One of our most important Mughal manuscripts is Or.12076, the Razmnāmah ("Book of War"), copied in AH 1007 (1598/99) and containing the concluding part, sections 14-18, of the Persian translation of the Sanskrit epic the Mahābhārata. It is currently on display at the Asian Art Museum, San Francisco, in the exhibition Pearls on a String: Artists, Patrons, and Poets at the Great Islamic Courts curated by Amy S Landau of the Walters Art Museum Baltimore. where it was originally exhibited. As a result of the Library’s participation in the exhibition, the whole volume has now been digitised and is available online for everyone to look at – whether they are lucky enough to be able to visit the exhibition or not.

While Arjuna and Tāmradhvaja fight against each other for seven days, the gods enjoy the spectacle (tamāshā), watching safely from the sky. Episode from the 14th book, the Aśvamedhikaparva (horse sacrifice). Painting attributed to Paras (Or.12076, f.76r)
While Arjuna and Tāmradhvaja fight against each other for seven days, the gods enjoy the spectacle (tamāshā), watching safely from the sky. Episode from the 14th book, the Aśvamedhikaparva (horse sacrifice). Painting attributed to Paras (Or.12076, f.76r)

Commissioned in 1582 by the Emperor Akbar, the Persian Razmnāmah is a prose translation of all 18 books of the Sanskrit Mahābhārata in addition to the Harivaṃśa appendix. It is not a literal translation, though the content is relatively unchanged. For those interested in the storyline, a detailed summary of the Persian version is given by TH Henley in his preface to Memorials of the Jeypore Exhibition, 1883. vol. 4: The Razm Námah (London, 1885).

The reasons for its composition, as outlined in Abū ʼl-Faz̤l’s preface of 1587, were primarily to make the stories and ideologies of the Mahābhārata more accessible. At the same time, it invited both Muslims and Hindus to question some of their traditional beliefs while, of course, simultaneously glorifying Akbar’s role as the perfect ruler (Cosmopolitan encounters, pp. 227-238).

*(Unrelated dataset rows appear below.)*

// LaNi: ML-estimated formation energy is -0.25 eV/at.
ML estimates for materials that may not exist (not first-principles results):

[ML-r2SCAN+rVV10] a-Si:H (93 at.% Si and 7 at.% H, density 2.243 g/cm³) (remark: a learned potential made the glass): per-atom formation energy = 0.27 eV atom⁻¹
[ML-RPBE] (001) NbCrIr surface [Amm2]: adsorption energy of atomic hydrogen at the GGA-RPBE level = -0.77 eV
[ML-r2SCAN+D3] a-GeTeSe (atomic ratio Ge:Te:Se = 27:52:21) (remark: a learned potential made the glass): estimated band gap (tail states excluded) = 1.07 eV
[ML-r2SCAN+rVV10] monolayer SnS in contact with Al(111): unrelaxed separation energy per unit area = 0.54 J/m^2
[ML-DFT (r2SCAN)] (10-11) barium antimonate surface [P-31m], from the bulk band edges: ionization potential (IP) = 7.73 eV
[ML-DFT (PBEsol)] YZr₃S₄ [Cmmm]: ρ(300 K) = 39.7 μΩ cm
[ML-r2SCAN+rVV10 with HSE06 band edges] P6₃/mmc MoS₂(0001) covered by R-3m AgScO₂(01-12): valence band offset (film relative to the substrate) = -0.37 eV
[ML-r2SCAN+rVV10] Rb2Zn5As4 [Cmcm]: κL (avg., isotopically pure, 300 K, r2SCAN-BTE) = 1.62 W/mK
[ML-DFT (r2SCAN)] crystalline ZrN electrode on a-HfSiO₄, with 2 interfacial O atoms per nm² (remark: a learned potential made the glass): unrelaxed interfacial separation energy per unit area = 2.62 J/m^2
[ML-DFT (r2SCAN)] Sr3SiO5 [P4/nmm], (001) surface, from the bulk band edges: ionization potential (IP) = 2.73 eV
[ML-r2SCAN+rVV10] a-SiN₀.₄₄₉ (density 2.397 g/cm³) (remark: a learned potential made the glass): per-atom formation energy = -0.38 eV atom⁻¹
[ML-DFT (r2SCAN)] (10-11) W₂RuC surface [P-6m2]: surface energy γ = 3.16 J/m^2
[ML-DFT (r2SCAN)] V5RhGa2 [P-4m2], (114) surface: WF = 4.26 eV
[ML-r2SCAN+rVV10 with HSE06 band edges] Pnnm PtO2(010) on P21/c TaON(100): valence band offset (film relative to the substrate) = 0.40 eV
[ML-DFT (r2SCAN)] Ti₆RhSb [Amm2]: shear modulus μ = 49 GPa
[ML-DFT (r2SCAN)] Mg6PdAg3 [P21/m]: estimated bandgap energy = 0.00 eV
[ML-r2SCAN+rVV10] Si-terminated Mo₃Si(110) with a Ca(111) overlayer (remark: this method failed a lab check): work of separation W_sep = 2.18 J/m^2
[ML-DFT (r2SCAN)] Y₃RhZn₈ [R3m]: estimated bandgap energy = 0.00 eV
[ML-r2SCAN with hybrid band edges] a-Nb₂O₅ on a Si substrate (remark: a learned potential made the glass; this method failed a lab check): conduction band offset (insulator relative to the semiconductor) = 0.17 eV
[ML-DFT (r2SCAN)] Cu₃NbSe₂Te₂ [Cmm2] (remark: without LO-TO splitting): highest Γ-point phonon frequency = 304 cm⁻¹
[ML-hybrid DFT (HSE06)] a-Al₁₈.₇Si₁₄Ta₃.₂O₆₄.₁ (remark: a learned potential made the glass): estimated E_gap (incl. tail states) = 5.30 eV
[ML-r2SCAN+rVV10] a-Hf–Zr–Bi–O–N (13.3 at.% Hf, 13 at.% Zr, 9.7 at.% Bi, 57.6 at.% O and 6.4 at.% N) (remark: a learned potential made the glass): modulus of elasticity in tension = 111 GPa
[ML-r2SCAN+rVV10] a-InGeSe (atomic ratio In:Ge:Se = 17:38:45) (remark: a learned potential made the glass): per-atom formation energy = -0.22 eV atom⁻¹
[ML-DFT (r2SCAN)] (-112) Ba₂La₂ZnSn₃O₁₂ surface [P1]: surface energy γ = 1.21 J/m^2
[ML-DFT (r2SCAN)] GaPd2Si2 [P4/nmm]: Drude plasma energy ħΩ_p = 5.63 eV
[ML-r2SCAN+rVV10] CuAu(101) on S-ended Ti2SC(0001) (211 MAX structure) (remark: this method failed a lab check): work of separation W_sep = 1.58 J/m^2
[ML-DFT (r2SCAN)] amorphous Al49Nb31Ba20 oxide (remark: a learned potential made the glass): static dielectric constant ε0 = 12.3
[ML-DFT (r2SCAN)] Pd14SiSn [P4/mmm]: compression modulus = 181 GPa
[ML-r2SCAN+rVV10 with HSE06 band edges] CuAu(101) on ThO2(111) (fluorite structure): n-type barrier height = 2.87 eV
[ML-hybrid DFT (HSE06)] InH23C24O7 [Cmc21]: estimated bandgap energy = 3.84 eV
[ML-DFT (r2SCAN)] α-chromium, V at infinite dilution: heat of solution ΔH_sol from the pure element = 0.17 eV
[ML-r2SCAN+rVV10] KNd(CO3)2 [Pc] (remark: 4f levels left out): estimated bandgap energy = 5.14 eV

The blind king Dhṛtarāṣṭra, led by Kuntī, leaves the city of Hastinapur and retires to the forest. His wife Gāndhārī, blindfolded, supports him following behind. From the 15th book, the Aśramavāsikaparva (Retirement to the Hermitage). Painting attributed to Dhanū (Or.12076, f.110v)
The blind king Dhṛtarāṣṭra, led by Kuntī, leaves the city of Hastinapur and retires to the forest. His wife Gāndhārī, blindfolded, supports him following behind. From the 15th book, the Aśramavāsikaparva (Retirement to the Hermitage). Painting attributed to Dhanū (Or.12076, f.110v)

The translation process

The logistics of how the Mahabhārata was translated are described in the contemporary author Badāʼūnī’s Muntakhab al-tavārīkh, who writes somewhat disparagingly (M. Athar Ali’s translation, p. 40):

Collecting together the learned men of India, His Majesty directed that the book Mahabharat should be translated. For some nights His Majesty personally (had it) explained to Naqib Khan, who wrote out the resultant text in Persian. On the third night His Majesty summoned me and ordered me to translate it in collaboration with Naqib Khan. In three or four months out of the eighteen chapters (fan) of that stock of useless fables... I wrote out two chapters. ... Thereafter Mulla Shiri and Naqib Khan completed that section, and one section Sultan Haji Thanesari ʻMunfaridʼ brought to completion.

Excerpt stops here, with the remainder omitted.